Knoxville, TN, U.S.A. — (METERING.COM) — March 11, 2009 – A set of AMI System Security Requirements has been released by the Advanced Metering Infrastructure Security (AMI-SEC) Task Force – a first-of-its-kind for the utility industry that will help utilities procure and implement secure components and systems using a common set of security requirements.

Utility companies of the future will deliver energy and information to customers through a “smart” energy supply chain created by the convergence of electric, communication and information technologies that are highly automated for responding to the changing environment, electricity demands and customer needs.

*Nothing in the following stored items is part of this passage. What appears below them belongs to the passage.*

Compound & Space group & Case & Method & Remark & Result \\
\hline
Y$_{2}$Ni$_{2}$Ga(100) & Immm, No. 71 & 6.2 Å film & MACE-MPA-0 (machine-learned potential) & - & surface energy 1.25 J/m² \\
Ca2CrTaO6 & C2/m & neutral Cr-on-Ca antisite, 40-atom cell, from the pure elements & SOGGA11 & not the ground state; doubtful: it includes the strain energy of another functional's geometry & formation energy 4.19 eV \\
Li$_{2}$V$_{2}$Os$_{2}$SnPb & P$\bar{4}$m2, No. 115 & - & RPA@r²SCAN & - & energy of mixing from LiVOsSn and LiVOsPb in the F-43m structure -0.734 meV/atom \\
Pb$_{4}$CdSTe$_{4}$ & C2/m, No. 12 & neutral Pb vacancy (next to 6 Te), 30-atom cell, from the pure elements & DFT (PBEsol) & - & formation energy 1.83 eV \\
LaZnAsN(11$\bar{2}$0) & P6$_{3}$mc, No. 186 & 10.0 Å film & hybrid DFT (HSE06) & - & calculated band gap 0.00 eV \\
Ti$_{2}$FePtSb$_{2}$ & I$\bar{4}$2d, No. 122 & - & MACE-MPA-0 (machine-learned potential) & - & bulk modulus 160 GPa \\
Pt$_{5}$Cu$_{2}$Ga(100) & Pbam, No. 55 & 13.4 Å film & HISS & - & calculated band gap 0.00 eV \\
CaPt2Au4 & I4/mmm & - & r²SCAN-L & - & calculated band gap 0.00 eV \\
Sc$_{3}$PdGe$_{3}$ & C2/m, No. 12 & - & hybrid DFT (HSE06) & doubtful: it includes the strain energy of another functional's geometry & formation energy -0.98 eV per atom \\
orthorhombic SSeTeZn$_{3}$ & No. 44 & (100)-oriented surface, t$_{film}$ = 8.1 Å & hybrid DFT (HSE06) & - & calculated band gap 2.45 eV \\
Ba$_{3}$Be$_{3}$AsP$_{2}$H$_{3}$ & R3, No. 146 & - & SevenNet-l3i5 (machine-learned potential) & - & volume 18.2 Å³ per atom \\
CuBO2 & I-42d & Al substituting for B, 1 in 10 & hybrid DFT (HSE06) & - & calculated widest gap near the Fermi level 2.615 eV; calculated gap between filled and empty levels 2.615 eV \\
Calculated properties

At the PBEsol level, PrRuSi (P4/nmm) shows a formation energy of -0.77 eV/atom. According to r2SCAN, Mo5Os4Ir15 (C2/m) has a bulk modulus of 373 GPa. According to r2SCAN, the (111) face of HfZrC (F-43m) has a surface energy of 2.35 J/m2. According to r2SCAN, a neutral Pd monovacancy (V_Pd) in Pd₅Pb₃ (C2/c) has a change of the net moment by a vacancy of 0.00 μB.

MoWSi4 (space group C2/m) by PBEsol => volume 13.3 Å³ per atom
zirconium tetrabromide (ZrBr4) (space group P2/c) by LDA (remark: doubtful) => hole mass (harmonic mean over directions) 1.151 m_e
In2TeSe (space group R3m) by MACE-MPA-0+D3(BJ) (machine-learned potential) => lowest optical phonon at the zone centre (negative if imaginary) 36.47 cm⁻¹
Al3In2P4As (space group R3m), In-site Mg (next to 4 P), 1 out of 8 by MACE-MPA-0 (machine-learned potential) => substitution energy -0.59 eV
AlZr3 (space group Pm-3m), (111) facet, 10.1 Å thick film by PBEsol => density of states within about 0.2 eV of the Fermi level 1.501 states/eV per atom
GaZrHf (space group Ima2) by LDA (remark: doubtful: it includes the strain energy of another functional's geometry) => energy of mixing from Zr2Ga and Hf2Ga in the I4/mcm structure 6.363 meV/atom
Al2NiPt (space group Pmn21), Ni-site Ga, 25% Ga substitution by PBEsol => lattice constant a 4.138 Å, lattice constant b 5.255 Å, lattice constant c 5.190 Å, mean distance from the doped site to its 11 nearest neighbours 2.721 Å, change in volume per atom 3.664 %
Pt2GeSi (space group P4mm), (110) surface, 7.3 Å film by PBEsol => work function 5.03 eV
bcc tungsten, (110) facet, 8.9 Å thick film by WC => work function 4.89 eV; vs experimental value: work function = 5.25 eV ((110) face, clean surface)
NbVN2 (space group P3m1), (11-20) surface, 7.8 Å film by WC => density of states within about 0.2 eV of the Fermi level 0.552 states/eV per atom
CuAl3 (space group R-3m), (11-20) surface, 5.7 Å film by PBE => mean distance to the nearest neighbour 2.578 Å, distance between the film's outermost nuclei 4.252 Å, shortest distance between two atoms 2.477 Å
Si8C7Ge (space group Pm) by PBE => density of states within about 0.4 eV of the Fermi level 0.072 states/eV per atom
NbSF2 (space group P4/mmm) by PBEsol => lattice constant a 4.052 Å, lattice constant c 4.679 Å
SnTlCsF6 (space group P3m1), neutral O interstitial, calculated in a cell of 27 atoms by HSE06@PBE => calculated gap between filled and empty levels 3.171 eV
In6As3SbP2 (space group P31m) by PET-OMAD-S+D3(BJ) (machine-learned potential) => longitudinal speed of sound in a polycrystal 4.074 km/s, transverse speed of sound in a polycrystal 2.108 km/s, elastic Debye temperature 233.4 K
In3AlCdMgS8 (space group R3m) by WC (remark: doubtful: it includes the strain energy of another functional's geometry) => energy of mixing from MgCdIn4S8 and MgCdAl4S8 in the F-43m structure 10.24 meV/atom
HfBaTe3 (space group Pnma), (100) facet, 4.0 Å thick film by PBEsol => surface energy 0.68 J/m²
Hg2GeO4 (space group Fddd), neutral Hg-on-Ge antisite defect, calculated in a cell of 28 atoms by LDA => net spin moment of the cell 1.973 μB, largest spin moment on one atom 0.194 μB
HgCdSe2 (space group P3m1), (11-20) facet, 8.7 Å thick film by PBEsol => electron affinity 4.52 eV
zirconium trialuminide (ZrAl3) (space group C2/m), Al-site Zn (site 3 of 3), 1 out of 24 by r2SCAN => substitution energy 0.22 eV
niobium phosphide (NbP) (space group I41md), (110) facet, 8.2 Å thick film by LDA => work function 4.22 eV
Ti2HfCN2 (space group Immm), Bi substituting for Ti, 25% Bi by LDA => density of states within about 0.4 eV of the Fermi level 0.376 states/eV per atom
Si3Ge5 (space group P-43m), neutral Si-on-Ge antisite (next to 4 Ge), 32-atom cell, Ge-rich by PET-MAD-S 1.6 (machine-learned potential) => formation energy 0.01 eV
FeCoNiAl (space group P4mm), (110) surface, 8.1 Å film by PET-OMat-S (machine-learned potential) => surface energy 1.82 J/m²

However, as the utility industry’s capabilities increase to serve the needs of a rapidly growing information society, the breadth and sophistication of the threat environment these smart grid solutions operate in also increases.

By bridging heterogeneous networks capable of exchanging information seamlessly across the AMI older proprietary and often manual methods of securing utility services will disappear as each is replaced by more open, automated and networked solutions.  The benefits of this increased connectivity depends upon robust security services and implementations that are necessary to minimize disruption of vital services and provide increased reliability, manageability and survivability of the electric grid.

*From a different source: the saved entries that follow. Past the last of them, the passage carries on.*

Simulation summary

ScGe2SbTe5 [P3m1], under biaxial strain of +2% in the (0001) plane by rev-vdW-DF2 => energy relative to the unstrained cell 5.819 meV/atom, mean in-plane stress, positive in tension 1.520 GPa
wurtzite indium arsenide [P63mc], uniaxial strain ∥ [1-100]: +2%, transverse dimensions constant by GFN1-xTB (tight binding) => energy relative to the unstrained cell 2.541 meV/atom, uniaxial stress, positive in tension 1.428 GPa
ZrHfAl4C5 [R3m], under biaxial strain of -1.6% in the (0001) plane by MACE-MPA-0 (machine-learned potential) => energy relative to the unstrained cell 9.460 meV/atom, mean in-plane stress, positive in tension -8.265 GPa
rock-salt NaBr [Fm-3m], +2% uniaxial strain along [001] by PBEsol+D3(BJ) => energy relative to the unstrained cell 1.556 meV/atom, uniaxial stress, positive in tension 0.988 GPa
GaAlIn2O6 [R3], under biaxial strain of +0.8% in the (0001) plane by PET-OMAD-S+D3(BJ) (machine-learned potential) => energy relative to the unstrained cell 1.702 meV/atom, mean in-plane stress, positive in tension 3.173 GPa
Sn2Hf2SeS7 [P1], under biaxial strain of +0.5% in the (001) plane by GGA-PBEsol => energy relative to the unstrained cell 0.383 meV/atom, mean in-plane stress, positive in tension 0.678 GPa
scandium tantalate (ScTaO4) [Cmmm], under biaxial strain of -1% in the (100) plane by MACE-MPA-0 (machine-learned potential) => energy relative to the unstrained cell 3.476 meV/atom, mean in-plane stress, positive in tension -4.692 GPa
GaInTe2 [I4/mcm], under biaxial strain of +2.4% in the (001) plane by GGA-PBE => energy relative to the unstrained cell 4.244 meV/atom, mean in-plane stress, positive in tension 0.816 GPa
SnSiC2 [P-4m2], under biaxial strain of -0.5% in the (100) plane by LDA => energy relative to the unstrained cell 0.895 meV/atom, mean in-plane stress, positive in tension -2.169 GPa
CuPt-type GaInP2, biaxially strained by -3.6% in the (10-10) plane, cell otherwise fixed by PET-OMat-S+D3(BJ) (machine-learned potential) => energy relative to the unstrained cell 34.28 meV/atom, mean in-plane stress, positive in tension -7.232 GPa
zinc-blende AlP [F-43m], +2.4% biaxial strain in the (110) plane, other dimensions held by LDA => energy relative to the unstrained cell 14.62 meV/atom, mean in-plane stress, positive in tension 4.706 GPa
calcite-type aluminum orthoborate, under biaxial strain of -1.5% in the (0001) plane by vdW-DF-C09 => energy relative to the unstrained cell 6.665 meV/atom, mean in-plane stress, positive in tension -9.149 GPa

Simulation summary

amorphous SiO2 surface with an OH density of 4.1 nm⁻², bis(cyclopentadienyl)ruthenium adsorbed on a full inhibitor layer of bis(dimethylamino)dimethylsilane (bound by SiMe2(NMe2)2 + H* → SiC4H12N* + C2H7N; 2.1 per nm²), less one molecule per cell,, 1.45 nm² of surface per supercell / transition-state theory on optB88-vdW//r²SCAN+rVV10 (remark: not checked against measurements; one patch of a glass that a learned potential made; the reference layer relaxed to a lower form; the slab has a lower form; with estimated vibrations) / Arrhenius E_des for intact molecular desorption at 250 °C 0.84 eV / base-10 logarithm of the rate constant for desorption of the intact molecule in s⁻¹ at 150 °C 6.2 / base-10 logarithm of the rate constant for desorption of the intact molecule in s⁻¹ at 250 °C 8.2 / base-10 logarithm of the rate constant for desorption of the intact molecule in s⁻¹ at 350 °C 9.5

The purpose of the AMI security specification is to provide the utility industry along with supporting vendor communities and other stakeholders a set of security requirements that should be applied to AMI implementations to ensure the high level of information assurance, availability and security necessary to maintain a reliable system and consumer confidence.

The requirements are categorized into three areas – primary security services, supporting security services, and assurance services.

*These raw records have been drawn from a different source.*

Mg3NP in P63/mmc by r²SCAN+rVV10 → calculated smallest direct band-gap energy E_g,dir 1.53 eV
Simulation summary

compound  space group  functional  surface energy σ [J m-2]
(100)-oriented Cu3In3O8 surface  C2/m  r²SCAN  1.06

Calculated properties

At the PBEsol level, CeIrCoO6 (P312, No. 149) (remark: without LO-TO splitting) shows a highest phonon wavenumber at q = 0 (without LO–TO splitting) of 657 cm^-1.
At the HSE06 level, MgLuNO (P4/mmm, No. 123) shows a density ρ of 7.945 g/cm³, an average nearest-neighbor distance ⟨dNN⟩ of 2.233 angstrom, an a-axis lattice constant of 3.276 angstrom, a unit cell dimension c of 4.466 angstrom and an average of the 6 shortest interatomic distances from the Lu site of 2.289 angstrom.
At the HSE06 level, chalcopyrite copper aluminum disulfide (I-42d, No. 122) (uniaxial [001] strain of +1%) shows a calculated bandgap energy of 3.17 eV. Experiment gives unstrained CuAlS2 (chalcopyrite, I-42d) a band gap of 3.5 eV (298 K).
At the PBEsol level, LaPt2Zn3 (P6/mmm) shows a lowest zone-centre optic mode frequency (negative when imaginary) of 88.80 cm^-1, an e-ph resistivity at 300 K (I ∥ ab) of 23.30 μΩ cm, a phonon-induced electrical resistivity in the c direction at 300 K of 6.234 μΩ cm, an electron-phonon coupling constant λ of 0.400 and a mean free path of electrons at 300 K of 9.247 nm.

- nickel monoaluminide (310) (space group Pm-3m, No. 221), Ni atom 1.64 Å beneath the outermost atom of a relaxed 1×1 slab, Ni–Al-terminated on both sides, thickness 15.4 Å, interlayer spacing 0.90 Å at the cleavage plane: r2SCAN meta-GGA (remark: r2SCAN probably overstates the clean faces' magnetism) outward relaxation relative to the bulk-terminated position 0.10 Å, lateral displacement relative to the bulk-terminated position 0.07 Å, Bader effective charge Q -1.91 e, d$_{min}$(Ni-Al) 2.434 Å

Primary security services comprise confidentiality and privacy, integrity, availability, identification, authentication, authorization, non-repudiation, and accounting.

Supporting security services comprise anomaly detection services, boundary services, cryptographic services, notification and signaling services, resource management services, and trust and certificate services

Assurance services comprise development rigor, organizational rigor, handling/operating rigor, accountability, and access control.

“As our nation’s utilities quickly work to implement innovative smart grid technologies, it is critical that we work together to ensure cyber security is built in from the beginning,” said Hank Kenchington, deputy assistant secretary for R&D in the Department of Energy’s (DOE) Office of Electricity Delivery and Energy Reliability. “Building not only a smart grid but a secure grid is a priority for the DOE.”

DOE has the responsibility to coordinate the federal government’s activities in smart grid technologies and is working with the National Institute of Standards, the Federal Energy Regulatory Corporation and private sector stakeholders to develop a framework for smart grid interoperability standards including cyber security.

Building on collaborative efforts to standardize other aspects of AMI, eleven leading utilities joined together with the DOE to standardize the set of security requirements, which were developed by consulting commonly accepted practices in both industry and government.

The AMI-SEC Task Force, a part of the Utility Communications Architecture International Users Group (UCAIug), was established to define common requirements and produce standardized specifications for securing AMI system elements. Members include utility engineers, security domain experts, standards body representatives and industry-leading vendors.

Utilities contributing to this effort include American Electric Power, Austin Energy, BC Hydro, Consumers Energy, Dominion, Duke Energy, Kansas City Power & Light, Oncor, Pacific Gas & Electric, San Diego Gas & Electric and Southern California Edison.